Four other banks, including the HSBC and Barclays towers in Canary Wharf, also feature in the top 10, alongside the BBC’s headquarters in Portland Place, Selfridges store on Oxford Street and the Ministry of Defence headquarters on Whitehall. All attract annual rates bills of more than £9m.

Politicians are under pressure to reform the UK’s business rates system, which calculates bills with a six-year delay, and has been criticised for charging high street shops more than online retailers.

Calculated as a percentage of rents, businesses outside the capital are stuck paying bills based on 2008 valuations even though rents have since fallen sharply in many areas. Similarly, recent rent increases in the capital are not yet reflected, protecting London businesses from even higher bills.

“Any moves to overhaul the business rates system won’t happen quickly, particularly with an election in the way,” said Debbie Warwick, partner and head of rating at Daniel Watney, the property consultancy that compiled the research.

The government raises £26bn annually from the tax, which has very low collection costs, and controversially decided to delay a revaluation due in 2015 by two years. Last December, chancellor George Osborne capped the inflation linked rise in rates at 2 per cent a year and promised the system would be reviewed. This is due to report interim findings by the end of the year.

“Despite West End office rents now nearing £1,000 per square metre, most occupiers will not see any substantial increase in rates until after the 2017 revaluation,” Ms Warwick added.

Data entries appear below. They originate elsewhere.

Computed properties of ZrVP (P-62m)

ZrVP was derived from ZrMoP (P-62m) by replacing Mo by V.

The geometry is from PBEsol (our DFT code, 420 eV cutoff) under symmetry constraints. Values from the hybrid HSE06 (our DFT code), the machine-learned potential MACE-MPA-0 and r2SCAN (our DFT code) follow a separate relaxation.

Computing times, on virtual CPUs of a shared AMD EPYC server
Method | k-points | One run
PBEsol (our DFT code) | 6×6×10 | 74 s on 1 CPU
r2SCAN (our DFT code) | 6×6×10 | 1.8 min on 1 CPU
rMS-RPBEl (VASP) | 6×6×10 | not given
HSE06 (our DFT code) | 6×6×10 | 2 min on 12 CPUs
MACE-MPA-0 | n/a | under 1 s on 1 CPU
PBEsol+DMFT (w2dynamics) | 12×8×8 | not given
One run is the wall time to compute the 9-atom cell from scratch, at fixed geometry with those k-points, plus any analysis of its bands, orbitals and charges, which differs between methods. DMFT's k-points and times are for primitive cells, which can have fewer atoms, and one run covers its bands and all the iterations of its loop.

The formation energy's elemental references include orthorhombic P. HSE06 tends to make a metal's bands too wide and its moments too large, so a GGA is often nearer to measurement. The density of states is a broadened average over interpolated bands, and can be 20% or more from the value at the Fermi level itself. Bulk ZrVP was computed with parallel spins. At its relaxed geometry under PBEsol, one antiparallel start ends within 15 meV per magnetic atom, so the true order is left open.

Property | Method and value
Formation energy (eV/atom) | PBEsol gives −1.127, MACE-MPA-0 gives −1.070
Spin moment per atom (μB) | PBEsol gives 0.32, HSE06 gives 0.48, r2SCAN gives 0.45
Volume per atom (Å³) | PBEsol gives 14.98, MACE-MPA-0 gives 15.27
Bulk modulus (GPa) | PBEsol gives 181, MACE-MPA-0 gives 188
Density of states at E_F (states/eV per atom) | PBEsol gives 0.79, HSE06 gives 0.18, r2SCAN gives 0.29
Shear modulus (GPa) | PBEsol gives 111, MACE-MPA-0 gives 104
Debye temperature from elasticity (K) | PBEsol gives 559, MACE-MPA-0 gives 544
Highest phonon at Γ (cm⁻¹) | PBEsol gives 415, MACE-MPA-0 gives 413

It has no band gap in PBEsol, and the states at the Fermi level are mainly V d. It has none in HSE06 either. Dynamical mean-field theory (PBEsol+DMFT in w2dynamics; U = 4.9 eV and J = 0.64 eV on V d; a static U of 2 eV on P p) describes the paramagnet at 600 K. Such results depend on U and J, and some true Mott insulators stay metals. The paramagnet is a metal whose quasiparticles are damped, so its mass enhancement is rough. It has a mass enhancement of 1.6 and no large unscreened d moment.

At 0 K, PBEsol finds no imaginary vibration at the zone centre.

The crystal is hexagonal (P-62m). Its primitive cell in extended XYZ format, in Å:
9
Lattice="6.6671 0 0 -3.3336 5.7739 0 0 0 3.5033" pbc="T T T"
P 0 0 0
P 0 3.849 1.752
P 3.334 1.925 1.752
Zr 2.721 0 0
Zr 1.973 3.417 0
Zr -1.361 2.357 0
V 5.024 0 1.752
V 0.822 1.423 1.752
V -2.512 4.351 1.752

Magnetic moments of BaMnFeO4 (Cmc21)

The starting structure is that of BaFe2O4 (Cmc21), with the Fe on one of its sites replaced by Mn.

Method
VASP relaxed the atoms and the lattice in PBE+U, with PBE PAW potentials (O, Mn_pv, Fe_pv, Ba_sv_GW), a 520 eV cutoff, Gaussian smearing of 0.05 eV, U = 3.9 eV on Mn d, U = 5.3 eV on Fe d and 3×3×4 k-points along the computed cell's own vectors. r2SCAN was run once at that geometry, with no U, from the same starting spins. The spins are collinear and spin–orbit coupling is left out, so no moment has an orbital part. An atom's moment is the part within a sphere round it, so the atoms' moments needn't add up to the cell's. In a test, such moments on V to Ni lay typically 0.2 to 0.4 μB from measured ordered moments. In a test, a search of spin orders like the one below ended with antiparallel spins for three in four known antiferromagnets, and with parallel ones for seven in eight ferromagnets.

Computing times, on virtual CPUs of a shared Intel Xeon server
Method | k-points | Work | Runs | Total CPU time
PBE+U (VASP) | 3×3×4 | 1 cell of 28 atoms, relaxed | 18 | 16 h
r2SCAN (VASP) | 3×3×4 | 1 cell of 28 atoms, fixed geometry | 1 | 2.3 h
A total includes any relaxation, mostly from another method's geometry, and further runs for band edges, spin states, other properties or references, whose cells and meshes can differ.

The PBE+U formation energy is against the pure elements, each relaxed by the same method but with no U on Mn or Fe. It includes the fitted corrections of Wang et al. (2021) that the Materials Project uses: −0.687 eV for each O, −1.668 eV for each Mn and −2.256 eV for each Fe. In a test on known compounds, such values lay typically 0.05 eV per atom from measured enthalpies, and over 0.18 in one case of ten. It doesn't show whether the crystal is stable against other compounds.

Structure
The crystal is orthorhombic (Cmc21). Its 28-atom cell in POSCAR format:
BaMnFeO4
1.0
4.3054 -9.4959 0
4.3054 9.4959 0
0 0 5.5395
O Mn Fe Ba
16 4 4 4
Direct
0.2607 0.7393 0.8264
0.7393 0.2607 0.3264
0.4404 0.5596 0.7456
0.5596 0.4404 0.2456
0.4949 0.0905 0.916
0.5051 0.9095 0.416
0.9095 0.5051 0.916
0.0905 0.4949 0.416
0.3289 0.0662 0.3723
0.6711 0.9338 0.8723
0.9338 0.6711 0.3723
0.0662 0.3289 0.8723
0.1928 0.2608 0.4057
0.8072 0.7392 0.9057
0.7392 0.8072 0.4057
0.2608 0.1928 0.9057
0.5085 0.0777 0.2517
0.4915 0.9223 0.7517
0.9223 0.4915 0.2517
0.0777 0.5085 0.7517
0.3279 0.2312 0.2327
0.6721 0.7688 0.7327
0.7688 0.6721 0.2327
0.2312 0.3279 0.7327
0.6169 0.3831 0.7349
0.3831 0.6169 0.2349
0.1229 0.8771 0.7514
0.8771 0.1229 0.2514

Spin moments in μB, in the same order of atoms:
PBE+U: 0.09 −0.09 0.25 −0.25 0.00 0.00 0.00 0.00 −0.13 0.13 −0.13 0.13 0.00 0.00 0.00 0.00 3.74 −3.74 3.74 −3.74 −4.16 4.16 −4.16 4.16 0.00 0.00 0.00 0.00
r2SCAN: 0.06 −0.05 0.33 −0.33 0.01 −0.01 0.01 −0.01 −0.13 0.13 −0.13 0.13 0.00 0.00 0.00 0.00 3.52 −3.52 3.52 −3.52 −3.89 3.89 −3.89 3.89 0.00 0.00 0.00 0.00

Results
Net spin moment of the 28-atom cell: PBE+U gives 0.00 μB, r2SCAN gives 0.00 μB
Formation energy: PBE+U gives −2.185 eV/atom
Volume: PBE+U gives 16.18 Å³ per atom

In PBE+U the state given has antiparallel spins that cancel, and a gap at the computed k-points. Its spins started with sizes of 5 μB on Mn and 5 μB on Fe. The crystal was first relaxed from a start with parallel spins, and two other patterns of signs were then tried at that geometry. The lower lay 73 meV per atom of Fe or Mn below the first state, so it was relaxed in its turn and is the one given. The first had parallel spins, with a net moment of 36.00 μB for this cell. An order that wasn't tried may lie lower. The relaxation kept the symmetry of the atoms and their starting spins. Any distortions of under 0.02 Å were then averaged out.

Tetragonal Sr2BiCl2 from first principles

Sr2BiCl2 was derived from Sr2BiF2 (I4/mmm; itself a constructed crystal) by replacing F by Cl.

r2SCAN: meta-GGA DFT, gave the structure
PBEsol: plane-wave DFT, relaxed for itself
SevenNet-0: machine-learned potential, relaxed for itself

Computing times, on virtual CPUs of a shared AMD EPYC server
Method | k-points | One run
r2SCAN | 10×10×10 | 62 s on 1 CPU
PBEsol | 10×10×10 | 36 s on 1 CPU
r2SCAN (second run) | 10×10×10 | 40 s on 1 CPU
HSE06 | 8×8×8 | 29 s on 8 CPUs
SevenNet-0 | n/a | under 1 s on 1 CPU
One run is the wall time to compute the 5-atom cell from scratch, at fixed geometry with those k-points, plus any analysis of its bands, orbitals and charges, which differs between methods.

The density of states is a broadened average over interpolated bands, and can be 20% or more from the value at the Fermi level itself.

The crystal is tetragonal (I4/mmm). Its primitive cell in extended XYZ format, in Å:
5
Lattice="-4.5477 0 0 0 4.5477 0 2.2738 -2.2738 -7.8736" pbc="T T T"
Cl -2.274 0 -3.937
Cl 0 2.274 -3.937
Sr -2.274 2.274 -2.126
Sr 0 0 -5.748
Bi 0 0 0

Property | r2SCAN | PBEsol | SevenNet-0
Formation energy (eV/atom) | −1.938 | −1.722 | −1.761
Volume per atom (Å³) | 32.57 | 31.23 | 33.22
Bulk modulus (GPa) | n/a | 30 | 32
Density of states at E_F (states/eV per atom) | 0.21 | 0.22 | n/a
Highest phonon at Γ (cm⁻¹) | 254 | 252 | 203

It has no band gap in r2SCAN, and the states at the Fermi level are mainly Bi p. It has none in HSE06 either.

At 0 K, r2SCAN finds no imaginary vibration at the zone centre, though the hybrid HSE06 in a DFT program finds almost no stiffness against one strain.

The commercial properties included in the top 10 attract such high rateable values due to their size, quality and location in prime areas of central London. As bills are levied on individual occupiers, expensive new skyscrapers such as the so-called Walkie Talkie and the Cheesegrater do not feature in the ranking as they are let to multiple occupants.

In a bid to cut its record occupancy costs, the Home Office is already sharing its extensive Marsham Street offices with the Department for Communities and Local Government.

The research found that Arsenal paid the highest business rates of any London football club, with an annual bill of £3.3m on its Emirates stadium. The Bank of England’s Threadneedle Street home attracts an annual bill of more than £2.5m, and London’s most expensive car park was named as Westfield London in White City, which attracts a bill of just under £1m.